After a stay at the Barclays Center’s Crown Club, the legendary pop artist’s work is expected fetch more than $20 million on the auction block.

After the Brooklyn Nets paid homage to neighborhood legend Jean-Michel Basquiat last season with their City Edition jerseys and a special court inspired by his designs and trademark artistic style, the team took that a step further by hosting an iconic Basquiat portrait inside Barclays Center.

Specifically, the Nets partnered with the auction house Christie’s to display Andy Warhol’s iconic 1982 oxidized portrait of Basquiat on Sunday and Monday inside its new, exclusive lounge, the Crown Club, for the team’s first two home games of the season. It was the culmination of several conversations between the Nets and Christie’s and the first partnership of its kind with a traditional sports team, according to Michael Wandell, the Nets’ chief commercial officer.

“I certainly haven’t seen anything like this happen anywhere else across the sports industry,” he told Boardroom.

Kevin Durant posing next to Andy Warhol’s famous portrait of Jean-Michel Basquiat at Barclays Center’s Crown Club

The portrait is owned by Peter Brant, a famous publisher and art collector best known for his Warhol and Basquiat pieces. It’s the last painting of its kind in private hands, said Emily Kaplan, Christie’s vice president and co-head of 20th century evening sale, post-war and contemporary art. Brant is auctioning the iconic piece on Nov. 11, with the winning bid expected to exceed $20 million.

“We decided that Basquiat really belonged back in Brooklyn,” Kaplan told Boardroom as part of a private showing of the piece. “We had an amazing symbiotic conversation with the Nets and the whole team at Barclays about a partnership with bringing this work to the arena, and it was timed perfectly with the opening of the Crown Club leading into the auction. It really feels at home here.”

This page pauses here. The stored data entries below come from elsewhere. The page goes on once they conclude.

## monoclinic Mg2ZnO3 in P21/m, neutral missing O atom (v(O)) (next to 5 Mg and 1 Zn), 24-atom cell, from the pure elements
optB88-vdW results
remark: doubtful: it includes the strain energy of another functional's geometry
energy of formation: 6.65 eV

## inverse spinel Mg2TiO4 in Imma, neutral missing O atom (v(O)) (next to 3 Mg and 1 Ti), 28-atom cell, from the pure elements
SevenNet-l3i5 (machine-learned potential) results
energy of formation: 6.01 eV

## monoclinic La5YO9 in Cm, neutral missing La atom (v(La)) (site 1 of 5), 45-atom cell, from the pure elements
GGA-PBE results
remark: doubtful: it includes the strain energy of another functional's geometry
energy of formation: 12.13 eV

## orthorhombic ordered Zr0.25Ti1.75N in Amm2, neutral missing N atom (v(N)) (site 1 of 3), 24-atom cell, from the pure elements
PET-MAD-S 1.6 (machine-learned potential) results
energy of formation: 4.82 eV

## tetragonal ordered Sn0.5Ge0.5Se2 in I-4, neutral missing Sn atom (v(Sn)), under +0.8% of biaxial strain in the (001) plane, 30-atom cell, from the pure elements
PBEsol+D3 results
energy of formation: 2.56 eV

## monoclinic HfPtS2Se2 in Pm, neutral Pt on the S site (Pt(S)) (next to 1 Hf and 2 Pt), 24-atom cell, from the pure elements
DFT-LDA results
remark: doubtful: it includes the strain energy of another functional's geometry
energy of formation: 2.07 eV

## cubic Ti4Co7Ge6 in Im-3m, neutral Ti on the Co site (Ti(Co)) (6-fold site), 34-atom cell, from the pure elements
DFT-LDA results
energy of formation: 1.35 eV

## trigonal ordered W0.5Mo0.5STe in P3m1, neutral Mo on the W site (Mo(W)), 24-atom cell, from the pure elements
PET-OMat-S (machine-learned potential) results
remark: doubtful: it includes the strain energy of another functional's geometry
energy of formation: -0.42 eV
Simulation summary

* AlWO2Cl4 in No. 12: harmonic phonons (r²SCAN+U+rVV10, with PBEsol+U's Born charges) lowest optical phonon at Γ (negative if imaginary) by r2SCAN+U 108 cm⁻¹, highest phonon at Γ without the LO shift by r2SCAN+U 953 cm⁻¹, lowest phonon among the waves that double the cell (negative if imaginary) by r2SCAN+U 32 cm⁻¹, most imaginary phonon (negative, or 0 if there is none) by r2SCAN+U 0 cm⁻¹, top of the phonon spectrum by r2SCAN+U 1033 cm⁻¹, mean phonon frequency by r2SCAN+U 293 cm⁻¹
Computed values

| Compound | Symmetry | Case | Method | Remark | Defect formation energy [eV] |
|---|---|---|---|---|---|
| SnSiGe2 | No. 1 | neutral silicon vacancy (V_Si) (site 3 of 3), 24-atom simulation cell, with respect to the elemental phases | WC | doubtful: it includes the strain energy of another functional's geometry | 0.59 |
| ReRuB4 | P-6m2 | neutral B vacancy (site 1 of 2), 24-atom cell, from the pure elements | r²SCAN+rVV10 | doubtful: it includes the strain energy of another functional's geometry | 2.43 |
| SnGe2SiO8 | No. 12 | neutral oxygen vacancy (V_O) (next to 2 Ge and 1 Si), 36-atom simulation cell, with respect to the elemental phases | DFT-LDA | doubtful | 4.97 |
| CSi7 | No. 115 | neutral carbon vacancy (V_C), 32-atom supercell, C-rich conditions | DFT (PBEsol) | - | 0.44 |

Simulation summary

ZrHfSi2O8 (Cm), Si-site vanadium (site 2 of 2), 12.5% V substitution by r²SCAN => a-axis lattice constant 12.20 Å, b 3.753 Å, c lattice constant 6.470 Å, average distance from the dopant site to its 6 nearest neighbors 1.943 Å, relative change in volume per atom 1.430 %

DFT results

## SrNiH6 [R-3m]
HSE results
formation enthalpy: -0.30 eV/atom

## ZnBeTe2 [#6], Pm atomic arrangement with 50% mixed pairs
AM05 results
remark: doubtful: it includes the strain energy of another functional's geometry
formation enthalpy: -0.34 eV/atom

## Pb3CdSe4 [#121]
HSE results
formation enthalpy: -0.46 eV/atom

## Ga2Mg5La [#71]
GGA-PBEsol results
formation enthalpy: -0.26 eV/atom

## Ni3Pt2Ge4 [#156]
r2SCAN+rVV10 results
formation enthalpy: -0.31 eV/atom

## In6PAs5 [C222]
r²SCAN results
formation enthalpy: -0.39 eV/atom

## Cu3MnTi4 [#123]
GGA-PBEsol results
formation enthalpy: -0.14 eV/atom

## AgNb2 [#69]
r²SCAN results
formation enthalpy: 0.09 eV/atom

## NbTaIn2O8 [#3]
DFT-LDA results
formation enthalpy: -2.69 eV/atom

## Ta3MoN2 [P3m1]
MS1 results
formation enthalpy: -0.53 eV/atom

## InFe5 [#65]
BEEF-vdW results
remark: doubtful: it includes the strain energy of another functional's geometry
formation enthalpy: 0.17 eV/atom

## Al2Ga2Lu [#139]
r²SCAN results
formation enthalpy: -0.34 eV/atom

DFT results

| Crystal | Symmetry | Method | Real part of the dielectric constant at a wavelength of 633 nm | Optical dielectric constant (imaginary part, 633 nm) |
|---|---|---|---|---|
| Y2C2Se | C2/c | r2SCAN | 2.0 | 3.9 |
| La5Ni6Al11 | Cmmm | r2SCAN | -1.9 | 24 |
| ordered Zr0.5Ti0.5Ni | Amm2 | r2SCAN | 2.0 | 22 |
| SrPtBi | Pnma | r2SCAN+rVV10 | 5.4 | 12 |
| LaPt2Zn5 | Immm | r2SCAN | -15 | 16 |
| Sc3Ru2Pd | P4/mmm | r2SCAN | -1.4 | 13 |
| Pd5AuP2 | Immm | r2SCAN | -7.9 | 14 |
| ordered Zr0.5Ti1.5CSb | P3m1 | r2SCAN | -3.6 | 20 |
| BiU3N4 | P4/mmm | r2SCAN | 9.6 | 14 |
| TiTaN | P3m1 | r2SCAN | 4.7 | 21 |
| NbNi4Cu | F-43m | r2SCAN | -7.7 | 23 |
| Y3Ir3Zn | Cmcm | r2SCAN | -1.6 | 18 |
| VFeCoZn | F-43m | r2SCAN | 8.1 | 27 |
| MgIrPdGa | F-43m | r2SCAN | -6.0 | 13 |
| CaPtIn4 | Cmcm | r2SCAN | -9.9 | 25 |
| Ba2Ir5B4 | Fmmm | r2SCAN | 6.0 | 18 |
| Ni8PtP2 | Cm | r2SCAN | -6.8 | 20 |
| WPt6Au | P4/mmm | r2SCAN | -10 | 46 |
| Y2PdAu3Ge4 | P-4m2 | r2SCAN | -2.8 | 20 |
| Pd5SnP | P4/mmm | r2SCAN | -3.0 | 26 |
| Ni3AgZn4 | R-3m | r2SCAN | -6.2 | 10 |
| Sr3In4Bi4 | Immm | r2SCAN+rVV10 | 3.6 | 21 |
| ordered Zr0.2Ti0.8Ru | P4/mmm | r2SCAN | 21 | 36 |
| TaNb2Mo | F-43m | r2SCAN | -2.6 | 19 |
| BiOTeSe2 | P4/nmm | r2SCAN | 1.5 | 7.4 |
| In6Sn5 | C2/m | r2SCAN | -33 | 24 |
| LaYAuSi3 | Fmmm | r2SCAN | 6.2 | 22 |
| Ni4BP | P4/mmm | r2SCAN | -4.7 | 16 |
| CePt | Cmcm | r2SCAN | 7.1 | 13 |
| Ti5CrFe4 | P4/mmm | r2SCAN | 18 | 34 |
| Zr4Ni7Ge6 | Im-3m | r2SCAN | 4.1 | 21 |
| Ca2Pd2Al | Immm | r2SCAN | -7.1 | 8.9 |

Formula	Symmetry	Functional	Result
TaMo6	C2/m	r2SCAN	ħω_p (intraband, unscreened) 7.34 eV; smallest principal value of unscreened ħω_p 7.22 eV; lowest plasmon energy 11.08 eV; localised surface plasmon Q factor (−ε_1/ε_2) for 633 nm light 0.01; total solar absorptance of an opaque surface 34 %; visible light transmission (VLT) through a 10 nm film 15 %
TlMnPuCl6	P-31c	r2SCAN+U+rVV10	ab-plane effective electron mass 31 m_0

{"compound": "TiVSn2S8", "space_group": "C2/m", "method": "hybrid DFT (HSE06)", "DOS near E_F (about ±0.4 eV) [states/eV per atom]": 0.044, "spin polarisation near the Fermi level [%]": 27.23, "highest spin magnetic moment among all atomic sites [μ_B]": 1.047}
Simulation summary

Compound, Space group, System, Functional, Result, experiment
RuOS, Cmmm, -, DFT-PBE, ρ_calc 5.979 g/cm3; nearest-neighbor distance averaged over all atoms 2.105 Å; a-axis length 6.346 Å; lattice parameter b 7.814 Å; lattice constant c 3.341 Å; mean first-shell distance at the Ru site 2.099 Å, -
rock-salt LiCl, -, -1.6% [001] uniaxial strain, DFT-PBEsol, ρ_calc 2.190 g/cm3; nearest-neighbor distance averaged over all atoms 2.490 Å; shortest Cl nearest-neighbour distance 2.490 Å; maximum first-shell bond length around chlorine 2.541 Å; average Poisson strain 0.407 %, "unstrained LiCl (cubic, Fm-3m): density = 2.07 g/cm³ (298 K)"
YAs3O8, Cm, -, DFT-PBEsol, ρ_calc 5.573 g/cm3; nearest-neighbor distance averaged over all atoms 1.874 Å; a-axis length 13.56 Å; lattice parameter b 3.730 Å; lattice constant c 5.208 Å; lattice angle β of the conventional cell 91.99 deg, -
ZrCrMnOs, "I4̄m2, tetragonal", -, DFT-PBE, ρ_calc 10.95 g/cm3; nearest-neighbor distance averaged over all atoms 2.675 Å; a-axis length 4.378 Å; lattice constant c 6.147 Å; mean Cr-site bond distance (CN = 8) 2.675 Å, -
Pd₂AuAg, "Pmm2, orthorhombic", -, DFT-PBEsol, ρ_calc 13.75 g/cm3; nearest-neighbor distance averaged over all atoms 2.786 Å; a-axis length 2.787 Å; lattice parameter b 4.637 Å; lattice constant c 4.837 Å; mean Pd-site bond distance (CN = 12) 2.806 Å, -
NbTe₄, "P4/mcc, tetragonal", -, DFT-PBEsol, ρ_calc 7.012 g/cm3; nearest-neighbor distance averaged over all atoms 2.867 Å; a-axis length 6.497 Å; lattice constant c 6.770 Å; mean Nb-site bond distance (CN = 8) 2.867 Å, a = 6.494 Å (powder X-ray diffraction)
Zn₂HfSiO₆, "R3, rhombohedral", -, DFT-PBEsol, ρ_calc 7.106 g/cm3; nearest-neighbor distance averaged over all atoms 1.873 Å; a-axis length 5.091 Å; lattice constant c 13.53 Å; mean Hf-site bond distance (CN = 6) 2.081 Å, -
PdCo₂, "P3̄m1, trigonal", -, DFT-PBEsol, ρ_calc 10.35 g/cm3; nearest-neighbor distance averaged over all atoms 2.457 Å; a-axis length 2.587 Å; lattice constant c 6.210 Å; mean Pd-site bond distance (CN = 12) 2.611 Å, -
InGa₂N₃, "R3, rhombohedral", -, DFT-PBEsol, ρ_calc 6.472 g/cm3; nearest-neighbor distance averaged over all atoms 1.975 Å; a-axis length 5.716 Å; lattice constant c 16.12 Å; mean N-site bond distance (CN = 4) 2.022 Å, -
AuAgSn₂, "Pmma, orthorhombic", -, DFT-PBEsol, ρ_calc 10.01 g/cm3; nearest-neighbor distance averaged over all atoms 2.817 Å; a-axis length 5.555 Å; lattice parameter b 4.389 Å; lattice constant c 7.378 Å; mean Ag-site bond distance (CN = 8) 2.838 Å, -
Ag2GaVTe4, I-4, -, DFT (LDA), ρ_calc 6.195 g/cm3; nearest-neighbor distance averaged over all atoms 2.603 Å; a-axis length 6.129 Å; lattice constant c 12.09 Å; mean V-site bond distance (CN = 4) 2.563 Å, -
WP, "P6₃mc, hexagonal", -, DFT-PBEsol, ρ_calc 11.24 g/cm3; nearest-neighbor distance averaged over all atoms 2.390 Å; a-axis length 2.998 Å; lattice constant c 8.148 Å; mean P-site bond distance (CN = 4) 2.399 Å, "WP (MnP-type, Pnma): density = 12.3 g/cm³"
HfVN₂, "P3m1, trigonal", -, DFT-PBE, ρ_calc 10.35 g/cm3; nearest-neighbor distance averaged over all atoms 2.155 Å; a-axis length 3.126 Å; lattice constant c 14.64 Å; mean V-site bond distance (CN = 6) 2.140 Å, -
Ti4CN3, Pm-3m, -1% uniaxial strain along [110], DFT-PBEsol, ρ_calc 5.436 g/cm3; nearest-neighbor distance averaged over all atoms 2.105 Å; shortest C nearest-neighbour distance 2.105 Å; maximum first-shell bond length around carbon 2.116 Å; average Poisson strain 0.234 %, -
B₅NP₂As₂, "R3m, rhombohedral", -, DFT-PBE, ρ_calc 4.029 g/cm3; nearest-neighbor distance averaged over all atoms 1.882 Å; a-axis length 3.203 Å; lattice constant c 38.94 Å; mean first-shell distance at the B site 1.949 Å, -
Y2O3, R-3, at 2 GPa, DFT-PBEsol, ρ_calc 5.032 g/cm3; nearest-neighbor distance averaged over all atoms 2.206 Å; shortest interatomic distance involving Y 2.194 Å, "Y2O3 (cubic, Ia-3) at ambient pressure: density = 5.03 g/cm³ (theoretical density)"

r2SCAN meta-GGA predicts that the (010) surface of Fe2Pd6Cu in Fmmm (10.9 Å film) has a specific surface energy of 1.50 J m⁻².

rev-vdW-DF2 predicts that intermetallic Mg2Sc2Ag3 (10-11) in R-3m (t_film = 8.1 Å) (remark: doubtful: it includes the strain energy of another functional's geometry) has a specific surface energy of 1.19 J m⁻².

MS0 gives the (010) surface of Cd4ZnSeTe4 in Cm (4.5 Å film) (remark: doubtful: it includes the strain energy of another functional's geometry) a specific surface energy of 0.21 J m⁻².

DFT (PBEsol) gives a (110)-oriented surface of nickel bismuth oxide NiBiO4 in I41md (t_film = 4.7 Å) a specific surface energy of 0.67 J m⁻².

HISS gives the (101) surface of CaAuBi2 in P4/nmm (12.6 Å film) (remark: doubtful: it includes the strain energy of another functional's geometry) a specific surface energy of 0.38 J m⁻².

r2SCAN meta-GGA predicts that Co2Ni2GeSi3 (110) in Fmm2 (t_film = 6.6 Å) (remark: doubtful: it includes the strain energy of another functional's geometry) has a specific surface energy of 1.23 J m⁻².

r2SCAN meta-GGA predicts that intermetallic MoRu4Co (11-20) in P-6m2 (t_film = 8.1 Å) has a specific surface energy of 2.93 J m⁻².

PET-OMat-S (machine-learned potential) predicts that intermetallic Y3Co2Ni (110) in P4/mmm (t_film = 4.7 Å) has a specific surface energy of 0.94 J m⁻².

formula & symmetry & system & functional & frequency of the lowest Γ-point optical mode (negative values denote imaginary frequencies) [cm⁻¹] & direction-averaged optical dielectric constant & mean long-wavelength refractive index \\
\hline
Li$_{2}$Ga$_{2}$Se$_{3}$Te & C2, #5 & +1% (010) biaxial strain & DFT-r2SCAN & 67.52 & 5.726 & 2.393 \\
Computed values

We ran optB88-vdW on the yttrium scandium indium nitride YSc2InN4 (No. 166) and found that its hole effective mass m_h* harmonically averaged over directions is 0.416 m_0.
We ran DFT-PBEsol on a two-dimensional structure of Hf2ZrS2Se4 (in-plane uniaxial ε = +2.25%, ⊥ shortest lattice translation, other dimensions kept constant) and found that its hole effective mass m_h* harmonically averaged over directions is 0.189 m_0, its E(ε) − E(0) is 4.315 meV/atom and its 2D uniaxial stress σ (positive in tension) is 1.543 N/m.
When the gallium aluminum nitride GaAlN2 (No. 156) ((0001) in-plane biaxial strain of +2.4%) is calculated with DFT (LDA), the hole effective mass m_h* harmonically averaged over directions is 0.589 m_0, the E(ε) − E(0) is 16.66 meV/atom and the mean biaxial stress (tension positive) is 9.986 GPa.
When Ge3SiO8 (C2) (-0.8% biaxial strain in the (010) plane) is calculated with DFT-r2SCAN, the hole effective mass m_h* harmonically averaged over directions is 2.890 m_0.
We ran rev-vdW-DF2 on SnGe3I8 (P-6m2) and found that its hole effective mass m_h* harmonically averaged over directions is 1.126 m_0.
When the thallium silver selenide TlAg3Se2 (No. 12) ((001) in-plane biaxial strain of -0.8%) is calculated with LAK (remark: doubtful), the hole effective mass m_h* harmonically averaged over directions is 0.427 m_0.
When the silver copper iodide Ag3CuI4 (No. 166) is calculated with DFT-PBE (remark: doubtful: the gap is so narrow that the bands may be inverted), the hole effective mass m_h* harmonically averaged over directions is 0.653 m_0.
When In2GeSiO7 (No. 8) (biaxially strained by +3% in the (001) plane, cell otherwise fixed) is calculated with DFT-r2SCAN (remark: doubtful), the hole effective mass m_h* harmonically averaged over directions is 1.771 m_0.
When SnSiO4 (No. 150) (in the GeSiO4 lattice) is calculated with DFT-r2SCAN, the hole effective mass m_h* harmonically averaged over directions is 1.118 m_0.
When Ga5AlAs6 (P3m1) (+1.6% uniaxial strain along [1-100]) is calculated with GLLB-SC, the hole effective mass m_h* harmonically averaged over directions is 0.081 m_0.
When the lead zirconium hafnium oxide Pb2ZrHfO6 (No. 225) is calculated with mBJ, the hole effective mass m_h* harmonically averaged over directions is 0.600 m_0.
When K2ZnSiSe4 (No. 82) is calculated with PBE+D3(BJ)+U, the hole effective mass m_h* harmonically averaged over directions is 0.766 m_0.
When the lead strontium hafnium oxide PbSrHf2O6 (No. 38) is calculated with DFT (LDA) (remark: doubtful), the hole effective mass m_h* harmonically averaged over directions is 1.413 m_0.
When the strontium calcium hafnium oxide SrCaHf2O6 (No. 121) (in the SrCaTi2O6 lattice) is calculated with DFT-PBE (remark: doubtful), the hole effective mass m_h* harmonically averaged over directions is 0.839 m_0.
We ran DFT-r2SCAN on the rubidium copper titanium nitride RbCuTiN2 (No. 115) (under uniaxial strain of +1.5% in the [100] direction) and found that its hole effective mass m_h* harmonically averaged over directions is 1.345 m_0, its E(ε) − E(0) is 1.650 meV/atom and its axial stress under uniaxial loading (tensile positive) is 2.209 GPa.
When the hafnium zirconium oxide HfZr2O6 (No. 139) is calculated with DFT-PBE (remark: doubtful), the hole effective mass m_h* harmonically averaged over directions is 0.714 m_0.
First-principles data

When monoclinic CrZn4Ir4 in Cm, monoclinic is calculated with r2SCAN meta-GGA (remark: doubtful: the cell and its end members may not have kept one structure), the ΔE_mix vs. I4/mmm CrIr8 and I4/mmm CrZn8 is -112.9 meV per atom.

HSE06@PBE run on RbGeCl3 in P2_1/m finished: calculated band gap = 4.53 eV [measured: optical gap = 3.9 eV (powder, UV-visible absorption edge)]
PBEsol run on CdZn2S2Se in I-4m2, (100) surface, 9.9 Å film finished: calculated band gap = 1.71 eV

Within LDA, GeIn₂MgO₆ [P6̄m2, hexagonal] is found to have a mass density of 6.095 g/cc, a mean nearest-neighbour distance of 1.941 Å, a lattice constant a of 3.405 Å, a lattice constant c of 11.47 Å and a mean distance d_avg of the 5 nearest atoms from the Mg site of 1.994 Å. Ti2N2O [Cmc21] (+1% uniaxial strain along [100]) was studied in LDA+U (remark: doubtful: the k-points may have missed a band edge, or a crossing of bands), where its average electron effective mass equals 0.93 mₑ. Nb2Mo2S5Se3 [P3m1] (+1.6% biaxial strain in the (0001) plane) was studied in PBE+D3(BJ), where its cell volume per atom equals 19 Å3/atom. PbCdF4 [P4/mmm] was studied in SevenNet-l3i5 (machine-learned potential) (remark: without LO-TO splitting), where its ω_max(Γ) equals 343 cm⁻¹. When unstrained HNa (Fm-3m) is measured, the highest zone-centre phonon is 500.3 cm⁻¹ (powder, zone-centre TO phonon). Within PBEsol, rock-salt HNa (-0.5% biaxial strain in the (001) plane) (remark: without LO-TO splitting) is found to have an ω_max(Γ) of 537 cm⁻¹. Within PBE, CCd₂Co₆N [P4/mmm, tetragonal] is found to have a magnetic moment of 0.6 Bohr magnetons per atom. Within PBE, ordered HfSn₀.₂₅Ge₀.₂₅Si₀.₅O₄ [P4̄m2, tetragonal] (remark: doubtful) is found to have a hole effective mass m_h* harmonically averaged over directions of 2.977 mₑ. BaO₂RuS [P4/mmm, tetragonal] was studied in PBE, where its formation energy from the elements equals -1.2 eV/atom. P₂ScTa [P6̄m2, hexagonal] (P-6m2 order with 5% unlike pairs) was studied in PBEsol, where its cell volume per atom equals 17 Å3/atom. Within r²SCAN+rVV10, CdPbTi₂ [Pmmm, orthorhombic] is found to have a cell volume per atom of 19 Å3/atom. BN₂Sc [Cm, monoclinic] (+1% biaxial strain in the (001) plane) was studied in PBE, where its calculated energy gap equals 1.1 eV. Experiment gives LaS3Y (P21/m) a band gap of 2.0 eV (at an unstated temperature). LaS₃Y [P3m1, trigonal] was studied in HSE06@PBE, where its calculated E_g (direct) equals 3.151 eV.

Warhol met Basquiat in 1982 when Warhol was already world-famous and well known, but Basquiat was still an emerging graffiti artist just entering his 20s.

“He was just on the precipice of breaking out and becoming this megastar and wunderkind,” Kaplan said. “And Warhol really understood that. No one understood celebrity better than Warhol. So he really wanted to meet Basquiat. I think Warhol wanted the youth and the freshness and the vitality that Basquiat had, this creativity and just burst of energy that Basquiat brought onto the scene. I think Warhol identified that talent in him really quickly.”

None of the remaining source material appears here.